§ **WHAT THIS TASK INVOLVES**
Only the lines of the data below from the one with "HSE06 | 2.4 |" through the one with "HSE06 | 6.0 |" are wanted. Repeat them exactly.

════════

triclinic Zn4InP5 in P-1, #2 was studied in r2SCAN+rVV10, where its computed E_gap equals 0.15 eV.

Within r2SCAN, monoclinic Zn2GeN2 in Pc, #7 is found to have a computed E_gap of 0.00 eV.

Within r2SCAN, orthorhombic CaSn(CO3)2 in P2_12_12, #18 is found to have a ρ of 3.07 g/cm3, a signed distance to the hull of all other phases (positive above) of 110 meV atom⁻¹ and a cohesive energy E_c of 5.63 eV per atom.

P2ON2F2 in Fdd2 was studied in HSE06, where its computed min. direct gap equals 6.73 eV.

Within r2SCAN+U+rVV10, triclinic CoSbF6 in P-1, #2 is found to have a ρ of 4.66 g/cm3 and a signed distance to the hull of all other phases (positive above) of 34 meV atom⁻¹.

Within PBEsol, hexagonal TiMoC2 in P6_3/mmc, #194 is found to have a computed E_gap of 0.00 eV.

When W2B (I4/mcm) is measured, the density is 17.09 g/cm³. Within r2SCAN, orthorhombic W2B in Fddd, #70 is found to have a ρ of 17.08 g/cm3, a signed distance to the hull of all other phases (positive above) of 11 meV atom⁻¹, a cohesive energy E_c of 7.63 eV per atom and a N(E_F) of 0.48 per eV per atom.

Within r2SCAN, orthorhombic SrTcO3 in Cmc2_1, #36 is found to have a computed E_gap of 1.43 eV.

orthorhombic YIn3O3 in Cmc2_1, #36 was studied in r2SCAN, where its average volume per atom equals 18.5 A^3/atom.

Within HSE06, tetragonal Fe2SiO5 in I4_1/amd, #141 is found to have a computed E_gap of 2.55 eV.

Within r2SCANh, Na2UO4 in Pbam is found to have a net spin moment of 0.00 μB/atom.

rhombohedral Mg2OF2 in R-3m, #166 was studied in r2SCAN+rVV10, where its formation energy per atom equals -3.44 eV per atom.

Within r2SCAN, monoclinic Cu3Ti2TaO8 in C2, #5 is found to have an elastic shear modulus of 34 GPa and an E of 92 GPa.

hexagonal Ca2SnPF3 in P6_3mc, #186 was studied in r2SCAN, where its formation energy per atom equals -2.92 eV per atom.

Measurements on CaV2O6 (C2/m) find a bulk modulus of 49.1 GPa (powder, high-pressure synchrotron X-ray diffraction). CaV2O6 in Pbcn was studied in r2SCAN+rVV10, where its bulk elastic modulus equals 118 GPa.

When AlN (P63mc) is measured, the shear modulus is 126 GPa (ceramic, hot-pressed). When AlN (hexagonal, P63mc) is measured, the Young's modulus is 310 GPa. cubic AlN in Fm-3m, #225 was studied in r2SCAN, where its elastic shear modulus equals 240 GPa and its E equals 558 GPa.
DFT results

| crystal | space group | system | theory | remark | result |
|---|---|---|---|---|---|
| amorphous In-Zn-O with In:Zn = 2:1 | - | O atom (neighbours Zn at 1.96 Å (which has 4 O), In at 2.16 Å (5 O), In at 2.31 Å (5 O), In at 2.38 Å (6 O); 2.37 Å from the defect) at an O vacancy (charge +2; the missing O was bonded to 4 In; nearest metals In at 2.0 Å, In at 2.1 Å, In at 2.3 Å, In at 2.6 Å and In at 3.4 Å) | r²SCAN | not checked against measurements; a learned potential made the glass; without the cell's charged background, about 0.2 eV higher per unit of positive charge; with the core hole its sign may differ | initial-state oxygen 1s core-electron binding energy minus its mean value in the film without defects 0.19 eV; O 1s binding energy shift in the initial-state approximation, relative to the same atom without the defect 0.66 eV |
| freestanding HfO2 membrane with (010) faces and 6 cation layers, derived from the antipolar orthorhombic Pbca polymorph | - | indexed on a 10.0 × 5.2 × 5.0 Å cell, with 2 H2O taken up on each face per 50 Å² cell | PBEsol on r²SCAN+rVV10 geometries | not checked against measurements | formation energy relative to monoclinic P21/c bulk and gas-phase H2O at 0 K 149.7 meV per cation; relative energy of the parent bulk polymorph, referenced to bulk monoclinic P21/c 42.3 meV per cation |
| CH3CH2CH2CH3 adsorbed on the Si-terminated C54 TiSi2(111) surface | - | - | RPBE//rev-vdW-DF2 | the same calculation in rev-vdW-DF2 missed its lab check | adsorption energy E_ads (negative = bound) 0.19 eV; formation energy relative to CH4(g) and H2(g) 2.58 eV |
| WSSe/MoSe2 heterobilayer with AbA BcB stacking (top layer S-W-Se from the bottom up) | - | sites lettered from the bottom, anions in capitals, strained to a common lattice | HSE06 on r²SCAN+rVV10 geometries | not checked against measurements | calculated electronic band gap 1.49 eV |
| orthorhombic Hf5Rh2In4 intermetallic | Pbam, No. 55 | r2SCAN structure, axes c < a < b | r²SCAN + spin-orbit coupling | - | ballistic conductance per unit area across the (001) plane 0.361 ×10¹⁵ S/m²; ballistic conductance per unit area across the (100) plane 0.117 ×10¹⁵ S/m²; ballistic conductance per unit area across the (010) plane 0.0691 ×10¹⁵ S/m²; ballistic conductance per unit area across the (110) plane 0.111 ×10¹⁵ S/m²; ballistic conductance per unit area across the (101) plane 0.334 ×10¹⁵ S/m²; ballistic conductance per unit area across the (011) plane 0.355 ×10¹⁵ S/m² |
| Lu-doped layered hexagonal Al0.67Sc0.33N (4.17% of cation sites, layers held flat) | - | stress-free, one quasi-random Al30Sc16Lu2N48 cell | r²SCAN+rVV10 | not checked against measurements | E − Ewz 76.7 meV per formula unit |
| gaseous CrH | - | name: chromium monohydride | ωB97M-V//ωB97X-D3(BJ) | - | energy of the optimised cation relative to the vertically ionised molecule -0.04 eV |
| dissociation of adsorbed N2H4 into adsorbed NH2NH and H on Ru(10-15) | - | - | harmonic transition-state theory on optB88-vdW//rev-vdW-DF2 | the same calculation in rev-vdW-DF2 missed its lab check on barriers | log10 of the forward rate constant in s⁻¹ at 200 °C 7.6; log10 of the forward rate constant in s⁻¹ at 300 °C 8.6; log10 of the forward rate constant in s⁻¹ at 400 °C 9.3; lg(k_rev/s⁻¹) at 300 °C, site-normalised, unit coverages 3.5; log₁₀ of the surface reaction probability per collision from the gas phase at 300 °C 0.0 |
| a-InGaZnO4 (cooling rate 3 K/ps) | - | O atom (neighbours Zn at 1.91 Å (which has 4 O), Zn at 1.93 Å (4 O), In at 2.12 Å (5 O); H at 2.28 Å; 2.28 Å from the defect) at interstitial H (charge 0; as H on metal; nearest metals Zn at 1.7 Å, In at 2.4 Å, Ga at 2.5 Å, Ga at 2.6 Å and In at 3.0 Å) | r²SCAN | a learned potential made the glass; this form is never the stable one in HSE06 | contact hyperfine parameter for O-17 -42.0 MHz; smallest-magnitude principal component of the oxygen-17 hyperfine interaction -10.0 MHz; ¹⁷O hyperfine principal value (intermediate in magnitude) -10.0 MHz; ¹⁷O hyperfine principal value (largest in magnitude) -105 MHz |
| polar Pca2₁ HfO2 with cation-site fractions of 12.5% Lu and 12.5% Ta | - | stress-free, one quasi-random Hf24Lu4Ta4O64 cell, lowest unconstrained path found for polarization reversal in 32 formula units | r²SCAN+rVV10 | - | V/N_cation at the transition state 33.02 Å³; calculated electronic band gap (at the transition state) 3.99 eV |
| bcc W(110) / one sheet of graphene / fcc Cu(111) junction | - | listed from the bottom up, matched at 7:9:9 surface cells, strained by up to 2.6%, each crystal's close-packed rows turned from the last one's by 6° then 0°, taking the sheet's zigzag rows | PBEsol + spin-orbit coupling + Landauer transport | the same calculation in r2SCAN missed its lab check on sharp joins of pure metals; an idealized interface | area-specific resistance 4.94 fΩ m²; mean electron reflection probability for incidence from the lower W 79.1 %; mean electron reflection probability for incidence from the upper Cu 85.3 %; conductance per area from the Landauer formula 0.1664 ×10¹⁵ S/m² |
| polar o-phase (Pca21) Hf0.5Zr0.5O2 (001) film with 6 layers of metal ions and vacuum on both sides | - | polar axis c, Hf and Zr in alternate planes, at -1.5% biaxial strain, with 1 × (OH⁻ added on the positive face and H⁺ added on the negative face) per 26 Å² cell | one-shot HSE06 on r²SCAN+rVV10 orbitals and geometries | this method missed its lab check; sensitive to the arrangement of H; the k-mesh can miss a band edge | ionisation potential from the bulk valence band maximum at the positively polarised face 7.54 eV; bulk-referenced ionization potential of the negatively polarized surface 7.98 eV |
| *Al(N(CH3)2)3 + *NiCl2 → *Al(N(CH3)2)3Cl + *NiCl step over the Al–Ni-terminated NiAl (110) facet | - | - | RPBE//rev-vdW-DF2 | this method puts whole depositions too far uphill | ΔE of reaction with adsorbates at infinite separation 0.57 eV |
| gaseous Mo(allyl)⁻ | - | quintet, anion of: (allyl)molybdenum | ωB97X-D3(BJ) | a ground state's spin is unsure | shortest centre–ligand Mo–C bond distance 2.092 angstrom; largest Mo–C separation between centre and ligand 2.168 angstrom |
| H-covered Si(001)-2×1, with its top two layers of Ge | - | reaction H* + H* → H2(g) (recombinative desorption) at the two atoms of one dimer (Ge-H and Ge-H), 2.36 nm² cell | r²SCAN+rVV10 | this method missed its lab check on barriers; a higher saddle may lie on the way; a lower path may exist; other bonds change too; the surface rearranged as it relaxed | Ea 2.26 eV; energy barrier of the reverse surface reaction, from adsorbed products 0.89 eV |
| amorphous Si2N2O with 1.7 NH2, 3.4 OH and 3.4 NH per nm² | - | reaction O-H* + SiH4 → O-SiH3* + H2, 1.18 nm² cell, gas at 10 Pa | transition-state theory on ωB97M-V//r²SCAN+rVV10 | r2SCAN+rVV10 missed its lab check on sticking probabilities; its edge-sharing tetrahedra may be unusually reactive; one patch of a glass that a learned potential made; the slab has a lower form | log10 of the net turnover frequency in s⁻¹ at 150 °C, neglecting competing reactions -12.4; log10 of the net turnover frequency in s⁻¹ at 250 °C, neglecting competing reactions -9.7; log10 of the net turnover frequency in s⁻¹ at 350 °C, neglecting competing reactions -7.9; log10 of the net turnover frequency in s⁻¹ at 450 °C, neglecting competing reactions -6.5 |
| Si(OH)3-SiH3 + HF + H3O⁺ (aqueous Si–Si cleavage, Si cluster model) | - | 3 further explicit waters, etchant at 1 mol/L, its parts already together, associative path | ωB97M-V/C-PCM//B3LYP-D4 | this method missed its lab check; the change with temperature is unreliable | log10 k (Eyring, per bond, k in s⁻¹, 80 °C, 1 M preassociated etchant) -6.4 |
| In-Ga-Zn oxide (amorphous, 3:1:2 metal atomic ratio) | - | O atom (bonded to 1 In and 3 Zn at 1.94 to 2.13 Å), defect-free, quenched sample 4 | LAK on r²SCAN geometries | such values missed their lab check; a learned potential made the glass | oxygen-17 quadrupolar coupling C_Q -1.87 MHz |
| CoCl2(10-14) surface | - | reaction Co* + 2 Cl* + H(Me2amd)(g) → Co vacancy + CoCl(Me2amd)(g) + HCl(g) (Me2amd = N,N'-dimethylacetamidinate) at a top Co atom (originally bonded to 5 Cl), 1.49 nm² cell | rev-vdW-DF2//r²SCAN+rVV10 | r2SCAN+rVV10 missed its lab check on which materials etch; its electronic state is in doubt | total reaction energy per atom removed 2.20 eV |
| gaseous NbBr2⁺ | - | triplet, cation of: niobium dibromide | B2GP-PLYP-D3(BJ)//ωB97X-D3(BJ) | the singlet is spin-contaminated, so the true gap is probably about twice this | ΔE(triplet → singlet) excluding zero-point energy 0.32 eV |
| hexagonal niobium nitride | P-6m2, No. 187 | Al hopping between interstitial positions | PBEsol on r²SCAN geometries | not checked against measurements | Em in the (001) plane 3.02 eV; upper bound on the migration barrier for three-dimensional diffusion 3.96 eV; highest saddle-point energy along the Al diffusion path relative to bulk Al 10.85 eV |
| a single F adatom on Cu(100) | - | - | transition-state theory on RPBE with r²SCAN+rVV10's prefactor | the same calculation in r2SCAN+rVV10 missed its lab check on barriers | hopping rate per path in the easiest direction at 25 °C 6.9e+10 s⁻¹ |
| 4H-silicon carbide | - | H–O complex (H_i–O_C), 4H polytype, charge 0, spin 1/2, on the quasi-cubic site of C, about C1 symmetry, nucleus: Si with 4 C at 1.88 to 1.89 Å, 3.05 Å from the atom with the most spin | r²SCAN on HSE06 geometries | this charge is never the stable one; rough, as it's sensitive to the k-mesh; the isotropic part lacks core polarization | isotropic HFCC of ²⁹Si -33.6 MHz; silicon-29 dipolar hyperfine coupling constant (A∥ − A_iso)/2 -0.72 MHz |
| near-interface Si dangling bond with three Si back-bonds at Al2O3/Si(001) | - | 0.9 Å into the Si from interface 1, the upper (001) face of Si against Al2O3, total charge 0, reaction: Si-H + H2O → Si-OH + H2 | HSE06 | one path at one site in one model; an end point may not be fully relaxed; not checked against measurements | IS energy vs. isolated neutral passivated site + H2O(g) 0.30 eV |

SnNiTh (F-43m) was studied in r²SCAN+rVV10, where its bulk modulus B equals 109 GPa.
Within r²SCAN+rVV10, Zn2CdMg2Se5 (118) (I-4m2) is found to have an E_surf of 0.63 J m-2.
Calculated properties

When Co2AgCu2 (No. 107) is calculated with SCAN+rVV10 (remark: doubtful: it includes the strain energy of another functional's geometry), the enthalpy of formation is 0.1 eV per atom.
We ran LDA on Ba4Sn2Sb5 (No. 10) (remark: doubtful: it includes the strain energy of another functional's geometry) and found that its enthalpy of formation is -0.8 eV per atom.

Simulation summary

r2SCAN predicts that triclinic Cs4U3Mo3O20 (space group P1, no. 1) has a calculated smallest direct gap including spin–orbit coupling (SOC) of 2.01 eV.
r2SCAN+rVV10 predicts that rhombohedral KSbTe2S6 (space group R3, no. 146) has a hole effective mass m_h* in the (001) plane of 1.1 m₀ and a hole effective mass along the c axis of 2.0 m₀.
r2SCAN predicts that tetragonal ZrPdGa2 (space group P4/mmm, no. 123) has a mean Bader atomic volume of zirconium of 13.9 Å³, a mean Bader atomic volume of palladium of 19.8 Å³ and a mean Bader atomic volume of gallium of 16.6 Å³.
r2SCAN+U predicts that Li4MnSi2O7 (space group Cc) has a formation energy relative to the convex hull of 13 meV atom⁻¹ and a crystallographic density D_x of 2.90 g cm⁻³.
r2SCAN+rVV10 predicts that triclinic C20H28Cu3N4O16 (space group P-1, no. 2) has a J_s of 0.018 T.
r2SCAN+rVV10 predicts that monoclinic Nb2RhS6 (space group C2/m, no. 12) has a ⟨q_Bader⟩(Rh) of 0.32 e, a ⟨q_Bader⟩(Nb) of 1.90 e and a ⟨q_Bader⟩(S) of -0.69 e.
r2SCAN predicts that hexagonal Ti3Ni2Al3 (space group P-62m, no. 189) has a 3d-projected local density of states at the Fermi level per eV per titanium atom of 1.14, a 3d-projected local density of states at the Fermi level per eV per nickel atom of 0.61 and a 3p-projected local density of states at the Fermi level per eV per aluminum atom of 0.22.
r2SCAN predicts that tetragonal Sc4Pd5Zn (space group P4/mmm, no. 123) has a hyperbolic window width of 0.00 eV and a mean interband ε″ (800–2500 nm) of 28.
r2SCAN+rVV10 predicts that orthorhombic KH2SeI (space group Pmma, no. 51) has a 3p-projected electron count per K site in the occupied bands of 6.0, a potassium 3p band centre (filled states only, valence band top at zero) of -12.52 eV, a 1s-projected electron count per H site in the occupied bands of 0.7, a hydrogen 1s band centre (filled states only, valence band top at zero) of -4.44 eV, a 4p-projected electron count per Se site in the occupied bands of 4.4 and a 5p-projected electron count per I site in the occupied bands of 5.7.
r2SCAN predicts that cubic MoZn2 (space group Fd-3m, no. 227) has a Drude plasma frequency of 3.07 eV, an rms band velocity at the Fermi level of 4.09 ×10⁵ m/s and a ρ·λ of 22.2 ×10⁻¹⁶ Ω m².
r2SCAN predicts that triclinic Hf7SiO16 (space group P1, no. 1) has an incompressibility of 172 GPa.
r2SCAN+rVV10 predicts that monoclinic Y6CuTe5 (space group C2/m, no. 12) has an ε_2^inter(0.5 eV) of 23, an ε_2^inter(0.75 eV) of 21, an ε_2^inter(1 eV) of 19, an ε_2^inter(1.25 eV) of 13, an ε_2^inter(1.5 eV) of 8.4 and an ε_2^inter(2 eV) of 5.6.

| Formula | Symmetry | Functional | Calculated bandgap energy [eV] |
|---|---|---|---|
| Ni5Pd2Pt5 | C2/m, No. 12 | HSE06 | 0.0 |
| C20H12Cd3N2O12 | P-1, No. 2 | HSE06 | 3.7 |
| Li2LaInO4 | I-42m, No. 121 | HSE06 | 4.7 |
| CrPTeS3 | C2/m, No. 12 | HSE06 | 1.6 |
| Cs2LiUCl6 | Fm-3m | HSE06 | 3.1 |
| Rb2TeSe4 | C2/m, No. 12 | GW (G0W0@r2SCAN) | 2.0 |
| K6LiFe24S26Cl | Pmm2, No. 25 | HSE06 | 1.5 |
| CdAl2I8 | C2/m, No. 12 | HSE06 | 3.3 |
| Rb4IrO4 | I4/m | HSE06 | 2.4 |
| C12H13N2O8V | P-1, No. 2 | HSE06 | 4.4 |
| BiAlRhO6 | P-31c, No. 163 | HSE06 | 0.5 |
| VFeCoRu | Pmmm, No. 47 | HSE06 | 0.0 |
| Sr2MgO2Cl2 | I4/mmm, No. 139 | HSE06 | 5.3 |
| KNa2CrF6 | P21/c | HSE06 | 6.0 |
| Ca2Zn3Sn6 | Cmcm | r²SCAN | 0.0 |
| TlPCl3 | P-1, No. 2 | HSE06 | 2.0 |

════════

§ **RESULT FOR THIS TASK**
| Rb4IrO4 | I4/m | HSE06 | 2.4 |
| C12H13N2O8V | P-1, No. 2 | HSE06 | 4.4 |
| BiAlRhO6 | P-31c, No. 163 | HSE06 | 0.5 |
| VFeCoRu | Pmmm, No. 47 | HSE06 | 0.0 |
| Sr2MgO2Cl2 | I4/mmm, No. 139 | HSE06 | 5.3 |
| KNa2CrF6 | P21/c | HSE06 | 6.0 |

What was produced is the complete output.